■ **Exercise objective**
With the material below, print exactly the lines between the line holding "Se -4.974 -4.36 1.614" and the line holding "Sb -4.665 -2.445 4.669", inclusive. Add nothing else.

■ **Provided data**
Relaxed structures: KP2SbSe6

One point defect at a time was put into KP2SbSe6: P vacancy (site 2 of 2); Se vacancy (site 3 of 6); Se-on-Sb antisite. The perfect cell has 40 atoms. Its lattice was held, and the atoms relaxed.

KP2SbSe6 (P21), relaxed in HSE06:
{"group": "P2_1", "cell": {"a": 6.975, "b": 8.268, "c": 10.28, "beta": 91.84}, "sites": [["K", "2a", 0.1862, 0.5026, 0.012], ["P", "2a", 0.1934, 0.8068, 0.3289], ["P", "2a", 0.2947, 0.0086, 0.2013], ["Sb", "2a", 0.3211, 0.2096, 0.4832], ["Se", "2a", 0.0763, 0.2179, 0.7504], ["Se", "2a", 0.0857, 0.1986, 0.2308], ["Se", "2a", 0.1653, 0.9228, 0.5247], ["Se", "2a", 0.33, 0.918, 0.0103], ["Se", "2a", 0.4115, 0.613, 0.3291], ["Se", "2a", 0.4415, 0.5822, 0.6879]]}

A neutral P vacancy (site 2 of 2) in KP2SbSe6 (P21), 40-atom cell, spin-polarized, relaxed in HSE06:
39
Lattice="-6.9746 8.2678 0.0212 -6.9746 -8.2678 0.0212 6.6764 0 10.2542" pbc="T T T"
K -5.651 0.131 0.046
Se -4.697 3.498 0.104
Se -4.974 -4.36 1.614
P -4.987 4.226 2.083
Se -6.185 -2.498 2.196
Se -6.465 5.775 2.387
Se -0.626 1.659 2.485
Se -7.558 1.77 2.546
P -5.74 -5.815 3.239
Se -3.181 4.824 3.217
Se -4.178 -7.379 3.29
Se -2.817 -3.635 3.392
Se -4.19 0.95 3.371
P -5.717 2.539 3.379
Sb -4.665 -2.445 4.669
Se -8.269 -0.712 4.882
Se -1.335 -0.659 4.909
Sb -4.896 5.866 5.014
Sb -2.356 -6.55 5.205
Se -6.02 -4.695 5.152
Sb -2.381 1.732 5.319
Se -6.007 3.486 5.391
P -1.575 -1.61 6.937
Se -3.124 5.046 6.903
P -1.571 6.63 6.883
Se -3.095 -3.176 6.978
Se 2.868 0.686 6.963
Se -4.098 0.731 7.089
Se -6.74 -2.437 7.726
Se 0.334 -2.283 7.71
Se -0.84 -6.654 7.899
Se -0.824 1.68 7.883
P 4.645 0.057 8.132
P -2.29 0.108 8.211
K -1.722 -4.053 10.143
Se 4.297 -0.703 10.093
Se -2.606 -0.577 10.2
K -1.524 4.194 10.173
K -6.06 -0.237 10.273

A neutral P vacancy (site 2 of 2) in KP2SbSe6 (P21), 40-atom cell, spin-polarized, relaxed in PBEsol:
39
Lattice="-6.8435 7.6666 0.0112 -6.8435 -7.6666 0.0112 6.5649 0 10.1593" pbc="T T T"
Se -4.652 3.313 0.01
Se -4.983 -3.973 1.605
P -4.886 3.959 2.038
Se -6.248 -2.165 2.293
Se -0.685 1.354 2.422
Se -7.468 1.482 2.432
Se -6.392 5.497 2.399
P -5.668 -5.509 3.219
Se -10.836 0.701 3.242
Se -3.075 4.598 3.173
Se -3.978 0.733 3.267
P -5.607 2.237 3.298
Se -2.815 -3.234 3.367
Sb -4.706 -2.056 4.714
Se -7.983 -0.687 4.798
Se -1.185 -0.666 4.857
Sb -4.881 5.648 4.97
Sb -2.213 -5.777 5.089
Se -5.996 -4.426 5.162
Sb -2.213 1.825 5.25
Se -5.96 3.167 5.316
Se -3.126 4.528 6.826
P -1.475 6.035 6.788
Se -3.092 -3.156 6.92
P -1.5 -1.632 6.881
Se 2.816 0.737 6.866
Se -4.035 0.753 6.966
Se 0.421 -2.302 7.684
Se 0.308 5.205 7.69
Se -0.732 -6.035 7.772
Se -0.755 1.693 7.759
P 4.601 0.08 8.031
P -2.236 0.106 8.113
Se 4.278 -0.61 10.038
K -1.71 -3.849 10.147
Se -2.516 -0.506 10.145
K -5.852 -0.195 10.067
K 1.062 0.084 10.098
K -1.607 3.842 10.171

A neutral P vacancy (site 2 of 2) in KP2SbSe6 (P21), 40-atom cell, spin-polarized, relaxed in r2SCAN:
39
Lattice="-6.9684 8.1836 -0.0053 -6.9684 -8.1836 -0.0053 6.7091 0 10.1459" pbc="T T T"
Se -4.683 3.47 -0.004
Se -5.001 -4.281 1.5
P -4.961 4.199 1.977
Se -6.207 -2.422 2.12
Se -6.447 5.745 2.299
Se -0.623 1.605 2.384
Se -7.532 1.713 2.422
P -5.743 -5.78 3.144
Se -3.146 4.805 3.111
Se -4.158 -7.325 3.184
Se -2.803 -3.576 3.288
Se -4.152 0.912 3.268
P -5.696 2.491 3.274
Sb -4.649 -2.401 4.599
Se -8.198 -0.728 4.784
Se -1.265 -0.651 4.841
Sb -4.882 5.824 4.944
Sb -2.319 -6.463 5.094
Se -6.034 -4.662 5.064
Sb -2.356 1.743 5.243
Se -6.005 3.428 5.295
Se -3.102 4.96 6.836
P -1.527 6.536 6.818
Se -3.062 -3.179 6.902
P -1.533 -1.616 6.868
Se 2.884 0.703 6.92
Se -4.083 0.729 7.024
Se -6.707 -2.462 7.664
Se 0.373 -2.291 7.665
Se -0.804 -6.557 7.822
Se -0.807 1.703 7.818
P -2.261 0.109 8.15
P 4.671 0.068 8.092
K -1.68 -4.02 10.053
Se 4.328 -0.688 10.056
Se -2.568 -0.59 10.135
K -5.975 -0.193 10.089
K 1.091 0.145 10.124
K -1.575 4.155 10.1

A neutral Se vacancy (site 3 of 6) in KP2SbSe6 (P21), 40-atom cell, relaxed in HSE06:
39
Lattice="-6.9746 8.2678 0.0212 -6.9746 -8.2678 0.0212 6.6764 0 10.2542" pbc="T T T"
Se -4.766 3.454 0.035
K -5.608 -0.088 0.113
K -12.535 0.085 0.078
Se -4.978 -4.628 0.447
P -5.027 4.223 1.992
Se -6.473 5.81 2.322
P -5.132 -4.23 2.547
Se -7.591 1.807 2.521
Se -0.629 1.739 2.722
Se -6.542 -2.62 3.115
Se -3.206 4.831 3.105
Se -4.21 -7.383 3.333
Se -4.194 0.993 3.279
P -5.749 2.575 3.342
Se -3.264 -3.556 3.528
P -5.803 -5.865 3.882
Se -8.188 -0.572 4.749
Se -1.452 -0.781 4.88
Sb -4.908 5.906 4.855
Sb -4.726 -1.857 5.106
Sb -2.254 1.743 5.107
Sb -2.453 -6.55 5.154
Se -6.002 3.536 5.342
Se -3 5.053 6.724
P -1.478 6.642 6.672
P -1.587 -1.6 6.973
Se 2.965 0.575 6.999
Se -3.2 -3.079 7.132
Se -4.042 0.795 7.117
Se -6.503 -2.455 7.277
Se 0.299 -2.354 7.68
Se -0.676 1.67 7.745
Se -0.726 -6.661 7.877
P 4.826 0.01 8.077
P -2.207 0.191 8.17
Se 4.532 -0.834 10.009
K -1.82 3.983 10.144
K -1.656 -4.139 10.167
Se -2.438 -0.461 10.19

A neutral Se vacancy (site 3 of 6) in KP2SbSe6 (P21), 40-atom cell, relaxed in PBEsol:
39
Lattice="-6.8435 7.6666 0.0112 -6.8435 -7.6666 0.0112 6.5649 0 10.1593" pbc="T T T"
K -8.246 -3.838 0.049
K -5.499 -0.263 0.168
Se -4.888 -4.298 0.302
P -4.922 3.928 1.972
Se -6.364 5.544 2.305
P -4.977 -3.944 2.426
Se -7.54 1.554 2.452
Se -0.595 1.461 2.585
Se -6.507 -2.447 3.064
Se -3.1 4.53 3.124
Se -4.059 0.741 3.209
Se -3.113 -3.119 3.323
Se -10.81 0.624 3.271
P -5.683 2.293 3.309
P -5.63 -5.576 3.777
Se -1.279 -0.772 4.8
Se -7.903 -0.497 4.791
Sb -4.882 5.733 4.824
Sb -2.165 1.786 5.016
Sb -2.306 -5.816 5.128
Sb -4.731 -1.62 5.078
Se -5.968 3.239 5.309
Se -3.055 4.592 6.715
P -1.442 6.103 6.722
P -1.515 -1.643 6.874
Se 2.825 0.675 6.925
Se -3.171 -3.087 7.039
Se -3.989 0.817 6.971
Se -6.363 -2.405 7.394
Se -0.62 1.685 7.587
Se 0.387 -2.338 7.654
Se -0.746 -5.934 7.767
P -2.137 0.173 8.043
P 4.678 0.113 8.053
Se 4.437 -0.623 10.048
Se -2.389 -0.387 10.096
K -5.726 0.015 10.057
K -1.791 3.703 10.07
Se 1.864 3.169 10.152

A neutral Se vacancy (site 3 of 6) in KP2SbSe6 (P21), 40-atom cell, relaxed in r2SCAN:
39
Lattice="-6.9684 8.1836 -0.0053 -6.9684 -8.1836 -0.0053 6.7091 0 10.1459" pbc="T T T"
K -12.532 0.079 -0.006
K -5.62 -0.124 0.107
Se -4.925 -4.607 0.302
P -4.988 4.182 1.899
Se -6.451 5.764 2.216
P -5.076 -4.17 2.393
Se -7.566 1.756 2.401
Se -0.598 1.723 2.624
Se -6.514 -2.571 2.961
Se -3.172 4.805 3.034
Se -4.181 -7.342 3.246
Se -4.161 0.943 3.19
P -5.734 2.524 3.248
Se -3.197 -3.451 3.34
P -5.762 -5.791 3.762
Se -8.159 -0.568 4.685
Se -1.379 -0.785 4.802
Sb -4.902 5.867 4.799
Sb -4.696 -1.839 5.006
Sb -2.219 1.742 5.022
Sb -2.439 -6.449 5.08
Se -6.009 3.475 5.257
P -1.474 6.576 6.648
Se -3.015 4.993 6.693
P -1.555 -1.632 6.894
Se -3.17 -3.119 7.021
Se 2.942 0.629 6.977
Se -4.033 0.782 7.037
Se -6.508 -2.451 7.245
Se 0.325 -2.375 7.64
Se -0.661 1.651 7.699
Se -0.728 -6.531 7.815
P 4.81 0.059 8.067
P -2.196 0.163 8.106
Se 4.522 -0.772 10.006
K -1.749 4.006 10.008
K -1.605 -4.07 10.106
Se -2.446 -0.512 10.116
Se 2.001 3.392 10.099

A neutral Se-on-Sb antisite in KP2SbSe6 (P21), 40-atom cell, spin-polarized, relaxed in HSE06:
40
Lattice="-6.9746 8.2678 0.0212 -6.9746 -8.2678 0.0212 6.6764 0 10.2542" pbc="T T T"
K -12.694 0.006 0.09
Se -4.657 3.472 0.119
Se -4.614 -4.852 0.214
K -5.735 0.022 0.169
P -5.068 -4.1 2.148
P -4.987 4.237 2.072
Se -6.46 -2.503 2.407
Se -6.45 5.807 2.366
Se -0.631 1.742 2.515
Se -7.594 1.836 2.581
Se -3.17 -3.523 3.243
Se -3.171 4.834 3.208
Se -4.208 -7.398 3.328
P -5.765 -5.823 3.444
Se -4.225 0.965 3.39
P -5.736 2.574 3.387
Se -1.154 -0.515 4.861
Se -4.408 -2.46 4.96
Se -8.24 -0.642 4.958
Sb -4.843 5.877 4.993
Sb -2.397 1.802 5.241
Sb -2.486 -6.61 5.31
Se -6.026 -4.976 5.44
Se -5.996 3.525 5.398
Se -3.014 -3.126 6.737
P -1.474 -1.466 6.85
Se -3.076 5.063 6.905
Se -4.089 0.715 7.022
P -1.542 6.669 6.951
Se 2.8 0.62 7.061
Se 0.258 -2.355 7.746
Se -6.711 -2.347 7.82
Se -0.935 -6.593 7.937
Se -0.827 1.699 7.946
P -2.306 0.138 8.188
P 4.616 0.059 8.212
Se -2.643 -0.699 10.109
K -1.556 4.208 10.133
Se 4.299 -0.673 10.179
K -1.569 -4.129 10.273

A neutral Se-on-Sb antisite in KP2SbSe6 (P21), 40-atom cell, spin-polarized, relaxed in PBEsol:
40
Lattice="-6.8435 7.6666 0.0112 -6.8435 -7.6666 0.0112 6.5649 0 10.1593" pbc="T T T"
K -5.542 -0.009 0.044
Se -4.621 3.272 0.033
Se -4.586 -4.454 0.111
K -8.16 -3.856 0.104
P -4.902 3.958 2.038
P -5 -3.759 2.092
Se -6.388 -2.155 2.404
Se -0.676 1.457 2.443
Se -6.393 5.524 2.384
Se -7.509 1.527 2.477
Se -3.069 -3.175 3.179
Se -3.088 4.616 3.181
Se -10.883 0.672 3.268
Se -4.012 0.764 3.303
P -5.627 2.257 3.324
P -5.68 -5.485 3.389
Se -1.079 -0.565 4.84
Se -4.282 -2.055 4.907
Se -7.933 -0.683 4.892
Sb -4.875 5.669 4.934
Sb -2.258 -5.98 5.171
Sb -2.192 1.892 5.253
Se -5.977 3.209 5.331
Se -6.025 -4.591 5.37
Se -3.093 -3.078 6.72
P -1.427 -1.517 6.842
Se -3.131 4.556 6.849
Se -4.058 0.737 6.949
Se 2.752 0.708 6.944
P -1.474 6.053 6.898
Se -0.839 -5.955 7.785
Se 0.325 -2.376 7.769
Se -0.781 1.694 7.801
Se 0.301 5.256 7.814
P -2.283 0.121 8.128
P 4.558 0.096 8.117
Se -2.543 -0.592 10.122
Se 4.292 -0.536 10.142
K -5.836 -0.02 10.129
K -1.603 3.863 10.141

A neutral Se-on-Sb antisite in KP2SbSe6 (P21), 40-atom cell, spin-polarized, relaxed in r2SCAN:
40
Lattice="-6.9684 8.1836 -0.0053 -6.9684 -8.1836 -0.0053 6.7091 0 10.1459" pbc="T T T"
K -8.272 -4.073 0.014
K -12.653 0.033 0.005
Se -4.642 3.427 0.009
Se -4.608 -4.796 0.117
K -5.692 0.035 0.1
P -4.965 4.198 1.964
P -5.061 -4.038 2.053
Se -6.453 -2.439 2.316
Se -6.426 5.776 2.267
Se -0.623 1.687 2.42
Se -7.583 1.791 2.454
Se -3.145 -3.45 3.148
Se -3.137 4.801 3.104
Se -4.187 -7.343 3.234
Se -4.212 0.912 3.297
P -5.725 2.522 3.285
P -5.766 -5.777 3.359
Se -1.112 -0.548 4.809
Se -4.374 -2.404 4.907
Se -8.171 -0.646 4.851
Sb -4.819 5.833 4.913
Sb -2.441 -6.523 5.203
Sb -2.366 1.786 5.154
Se -6.07 -4.937 5.348
Se -6.005 3.475 5.302
Se -3.01 -3.135 6.693
P -1.441 -1.483 6.811
Se -3.048 4.983 6.834
P -1.497 6.582 6.878
Se 2.823 0.649 7.021
Se -4.085 0.715 6.969
Se -6.661 -2.356 7.727
Se 0.286 -2.37 7.725
Se -0.888 -6.49 7.857
Se -0.81 1.707 7.869
P -2.293 0.143 8.138
P 4.65 0.077 8.169
K -1.547 4.178 10.032
Se -2.612 -0.679 10.071
Se 4.343 -0.656 10.14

■ **Written response**
Se -4.974 -4.36 1.614
P -4.987 4.226 2.083
Se -6.185 -2.498 2.196
Se -6.465 5.775 2.387
Se -0.626 1.659 2.485
Se -7.558 1.77 2.546
P -5.74 -5.815 3.239
Se -3.181 4.824 3.217
Se -4.178 -7.379 3.29
Se -2.817 -3.635 3.392
Se -4.19 0.95 3.371
P -5.717 2.539 3.379
Sb -4.665 -2.445 4.669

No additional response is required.